Simplify Where You Can
With low unemployment, many companies can’t afford to have their employees spend time on tasks that don’t add value to the organization. Analyze the effort required to accomplish certain functions and see if they can be simplified. Are there digital platforms that can make conducting transactions more efficient? Are there ways to automate your cash management activities, such as consolidated accounts payable or receivable reports? Make sure you’re not only using the right tools, but that your employees understand how to use them to their full capabilities.
Make Sure You’re Protected
Test all of your fraud risk management protocols. Your bank should be keeping up with the latest fraud threats, including social engineering.
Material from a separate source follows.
First-principles data

We ran PBE0-D3(BJ)/SMD//B3LYP-D4 on the aqueous cleavage of the Sn-O bond of Sn(OH)3-OSn(OH)3 (a cluster model of SnO2) by acid hydrolysis with H3O⁺ (no further explicit waters, etchant at 1 mol/L, hydrolysis) (remark: this method missed its lab check; includes the metal's uptake of water; the metal may hold too few waters; with so few waters the separated reactants lie too high, so the etchant seems too reactive; forms with a further bridge, which can be much lower, were left out) and found that its Gibbs free energy of association of the separated reactants into the reactant complex at 25 °C is -60.7 kJ/mol, its Gibbs energy of the transition state relative to the separated reactants (Sn-O breaks and H transfer, 25 °C) is -16.1 kJ/mol and its ΔG$_{PC}$ relative to isolated reactants (T = 25 °C) is -26.1 kJ/mol. We ran PBEsol on HSE06 geometries on S on O's site in monoclinic HfO2 in P21/c (charge +1, spin 1/2, on the O site with 3 Hf at a mean 2.08 Å, about C1 symmetry, nucleus: O with 4 Hf at 2.16 to 2.28 Å, 2.82 Å from the atom with the most spin) (remark: this charge is never the stable one) and found that its ¹⁷O isotropic hyperfine coupling constant is -14.6 MHz, its anisotropic ¹⁷O hyperfine coupling constant b (A∥ = a + 2b) is -8.57 MHz, its e²qQ/h for ¹⁷O is -0.64 MHz and its site spin magnetisation (Voronoi-cell integration) is 0.058 electrons. When the reaction O-H* + MoO2Cl2 → O-MoO2Cl* + HCl at a full inhibitor layer of trimethoxy(propyl)silane (bound by Si(nPr)(OMe)3 + H* → SiC5H13O2* + CH4O; 2.0 per nm²) on OH-terminated amorphous TiO$_2$ (4.1 OH nm⁻²) (1.46 nm² cell) is calculated with ωB97M-V//r2SCAN+rVV10 (remark: not checked against measurements; one patch of a glass that a learned potential made), the ΔE$_r$ for non-interacting reactants going to non-interacting products is -0.29 eV. When the intermediate in the aqueous oxidation of the Si-Si bond of SiH(OH)2-SiH3 (a cluster model of silicon) by H2O2 (3 further explicit waters, etchant at 1 mol/L, multistep oxidation; at this point: adduct) is calculated with B3LYP-D4/C-PCM, the distance between the central Si and the leaving Si is 2.359 angstrom. We ran collision-limit rate theory on r2SCAN-D4//ωB97X-D3(BJ) on the gas-phase ligand-exchange reaction TiCl$_4$ + AlI$_3$ → TiCl$_3$I + AlClI$_2$ (remark: not checked against measurements; no saddle was found, and the real rate may be far lower) and found that its log10 k$_∞$ at 100 °C (upper limit, k$_∞$ in cm³ molecule⁻¹ s⁻¹) is -9.7, its log10 k$_∞$ at 200 °C (upper limit, k$_∞$ in cm³ molecule⁻¹ s⁻¹) is -9.7, its log10 k$_∞$ at 300 °C (upper limit, k$_∞$ in cm³ molecule⁻¹ s⁻¹) is -9.6 and its log10 k$_∞$ at 400 °C (upper limit, k$_∞$ in cm³ molecule⁻¹ s⁻¹) is -9.6. When gaseous IrF4 (name: iridium tetrafluoride) is calculated with ωB97M-V without VV10//ωB97X-D3(BJ) (remark: not checked against measurements), the rotationally averaged electronic polarisability in the static limit is 6.23 Å^3. We ran rev-vdW-DF2//r2SCAN+rVV10 on the reaction O-SiMe3* + O → O-SiMe2(CH2)* + OH (hydrogen abstraction by a radical; following O-H* + SiMe3(NMe2) → O-SiMe3* + HNMe2; the grafted Si is bonded to one O of the surface) on α-cristobalite SiO$_2$(101) terminated by 4.9 non-geminal single silanol groups per nm² (1.63 nm² cell) (remark: not checked against measurements) and found that its energy of adsorption before reaction, with negative values for bound states is -0.11 eV, its energy change on going from the separated reactants to the separated products is -0.14 eV and its energy of the separated products relative to the separated reactants, at the best site found is -0.22 eV. When interstitial C solute at the symmetric tilt grain boundary of C11b WSi$_2$ with boundary plane (114) and tilt axis [1$\bar{1}$0] (one solute atom per 0.82 nm²) is calculated with PBEsol (remark: not checked against measurements), the segregation energy at the most stable site, relative to an interstitial site in bulk WSi$_2$ (negative = favourable) is -2.81 eV. When polar orthorhombic HfO$_2$ (space group Pca2_1) with 3.12% of the cations replaced by Al and 3.12% by V (stress-free, one quasi-random Hf30AlVO64 cell, single domain, axis 1 the long one and 3 along the polarization as counted from fluorite) is calculated with r2SCAN+rVV10, the clamped-ion contribution to the piezoelectric constant e33 is 0.60 C/m2, the ion-relaxation contribution to e33 is -2.20 C/m2 and the unrelaxed-ion elastic constant C33 is 459 GPa. When the aqueous cleavage of the Si-Si bond of SiH(OSiH3)(SiH3)-SiH3 (a cluster model of silicon's native oxide) by F⁻ (3 further explicit waters, etchant at 1 mol/L, associative path) is calculated with r2SCAN-D4/SMD//B3LYP-D4 (remark: this method missed its lab check; the change with temperature is unreliable; B3LYP-D4 and ωB97M-V disagree, so the saddle may be misplaced), the common logarithm of the transition-state theory (TST) rate per bond per second in 1 molar etchant at 80 °C is 1.1. We ran HSE06 on Ta on W's site beside O on Se's site in free-standing monolayer 2H-WSe2 (remark: not checked against measurements) and found that its formation energy when neutral (from bcc Ta, O2 gas, bcc W and solid Se) is -2.38 eV. When a hydroxyl's H at interstitial H (charge -1; with two electrons trapped on metals) in amorphous multicomponent oxide with In, Ga and Zn cations in a mole ratio of 3:2:1 is calculated with r²SCAN (remark: such values missed their lab check, which had only other elements; a learned potential made the glass; some sites may ionize in a larger cell; some sites include a lasting rearrangement of the glass; most sites are probably less stable than at charge +1), the absolute ²H quadrupole coupling constant C_Q, averaged over 8 sites is 0.239 MHz, the minimum magnitude of the ²H quadrupolar coupling constant C_Q over 8 sites is 0.139 MHz, the max abs(C_Q) for ²H over 8 sites is 0.278 MHz and the ²H C_Q magnitude std. dev. (1σ, 8 sites) is 0.049 MHz. When the reaction Sc(HCOO)3* → Sc vacancy + Sc(HCOO)3(g) at a top Sc atom (originally bonded to 5 F) on ScF$_3$(100) surface at its five-coordinated site (1.62 nm² cell) is calculated with r2SCAN+rVV10 (remark: not checked against measurements; a state may be metastable; the vacancy's form may be peculiar to r2SCAN+rVV10), the etch product desorption energy is 5.85 eV. When dissociation of adsorbed NH$_3$ into NH$_2$* and H* on Si-terminated C54 TiSi$_2$(111) is calculated with optB88-vdW//rev-vdW-DF2 (remark: not checked against measurements), the reaction energy E$_{rxn}$, non-interacting separate adsorbates is -0.34 eV. When gaseous SiMe3(OtBu)⁺ (doublet, cation of: (tert-butoxy)trimethylsilane) is calculated with ωB97X-D3(BJ), the highest Hirshfeld spin density on any one methyl ligand is 0.63 and the Hirshfeld spin population on the tert-butoxide ligand is 0.14. We ran r2SCAN+rVV10 on r2SCAN geometries on interstitially incorporated Rh in amorphous Al$_2$O$_3$ (charge +1, mean over cells) (remark: not checked against measurements; a learned potential made the glass; a lower path may be missing) and found that its E$_m$ (10 Å, from lowest-energy site) is 2.85 eV. When lanthanum-doped wurtzite Al$_{0.75}$Sc$_{0.25}$N (8.33% of cation sites) (stress-free, one quasi-random Al32Sc12La4N48 cell, single domain) is calculated with LDA (remark: the same calculation in r2SCAN+rVV10 missed its lab check), the d33 is 20.2 pm/V, the d31 is -7.7 pm/V, the d15 is -5.9 pm/V and the effective piezoelectric coefficient d33,f of a clamped film along c is 11.49 pm/V. When Au_4/graphene (lowest form found, unreacted with the surface) is calculated with PBEsol (remark: the same calculation in r2SCAN+rVV10 missed its lab check; a cluster changed between flat and heaped in this method), the E$_b$ = [n E$_{adatom}$/slab − E$_{cluster}$/slab − (n − 1) E$_{slab}$]/n is 1.61 eV, the energy cost of splitting off one atom as an isolated adatom is 2.45 eV, the E$_{form}$ per atom (vs. bulk metal) is 1.72 eV, the average binding energy per atom of the supported cluster, free-atom reference (positive = bound) is 2.02 eV and the fragmentation energy, N → 2 + 2 atoms, both fragments adsorbed is 1.09 eV. When Re on Ta's site at the coherent twin boundary on (112) in tantalum in #229 (after sliding sideways from the ideal structure) is calculated with RPBE on r2SCAN geometries (remark: not checked against measurements), the segregation energy at the site closest to the fault plane (negative = bound) is 0.305 eV and the segregation energy at the lowest-energy site near the fault (negative = bound) is 0.060 eV. We ran transition-state theory on optB88-vdW//r2SCAN+rVV10 on the reaction HfCl4 → HfCl3* + Cl* at a full inhibitor layer of (dimethylamino)dimethyl(octyl)silane (bound by SiMe2(nOct)(NMe2) → SiC12H28N* + ½ H2; 1.3 per nm²) on bare Cu(111) surface (1.48 nm² cell, gas at 10 Pa) (remark: not checked against measurements; from a constrained structure, not a true saddle; the inhibitors move aside, over an unknown barrier; the product can fall back, so it assumes a further step that takes 1 s; the top may be a constrained point on the way into the layer; with estimated vibrations) and found that its log10(r$_{net}$ / s⁻¹) per site at 150 °C, competing reactions neglected is -6.6, its log10(r$_{net}$ / s⁻¹) per site at 250 °C, competing reactions neglected is -7.6 and its log10(r$_{net}$ / s⁻¹) per site at 350 °C, competing reactions neglected is -8.3. We ran r2SCAN with HSE06 band edges on N incorporated on the O sublattice in corundum-type gallium(III) oxide (remark: the host's gap may be too narrow; this method missed its lab check) and found that its (0/-1) thermodynamic transition level above the valence band edge is 2.32 eV and its (0/-1) thermodynamic transition level below the conduction band edge is 2.32 eV. In the lab, Ga2O3 (β, C2/m) shows a defect level above the valence band of 0.165 eV (film, for N, acceptor). We ran r2SCAN on r2SCAN+rVV10 geometries on a surface Ru atom (bonded to H, 6 Al and 4 Ru; level with the adsorbate-free surface's top heavy atom; one of 2 alike) beside intact adsorbed ZrCp(NMe2)3 on bare RuAl(110) (coverage 1.00 per nm²) and found that its ground-state Bader charge of Ru is -1.76 e and its Q$_{Bader}$ of Ru (final state, incl. core-hole charge) is -1.59 e. We ran r2SCAN with HSE06 band edges + a polaron self-interaction correction on interstitial F in wurtzite ZnO in P63mc (in the growth that favours it most, with chemical potentials relative to the elements of -2.81 eV for F) (remark: a lower state may be missing; not checked against measurements) and found that its formation energy in the 0 charge state with the Fermi level at the valence band maximum is 2.99 eV. We ran ωB97M-V//ωB97X-D3(BJ) on the gas-phase dissociation Sn(GeH3)Cl3⁺ → Sn(GeH3)Cl2⁺ + Cl (remark: not checked against measurements) and found that its ΔE$_{diss}$(0 K) is 1.40 eV.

Mitigating fraud risk isn’t just your bank’s responsibility; establish fraud-mitigation processes so that your employees are also vigilant against fraudsters.
Optimize the Use of Excess Cash
Revisit the yield you are receiving on your excess cash. Do you have the right investment policies in place? Is your cash working as hard as it can for you? With a higher cost for capital in the current interest rate environment, you may be able to make strategic investments in your business without having to borrow.
We constantly have conversations with clients who are trying to navigate this environment. While we know there are many external variables beyond their control that impact their businesses, addressing the issues outlined here can help ensure that their financial position isn’t one of them.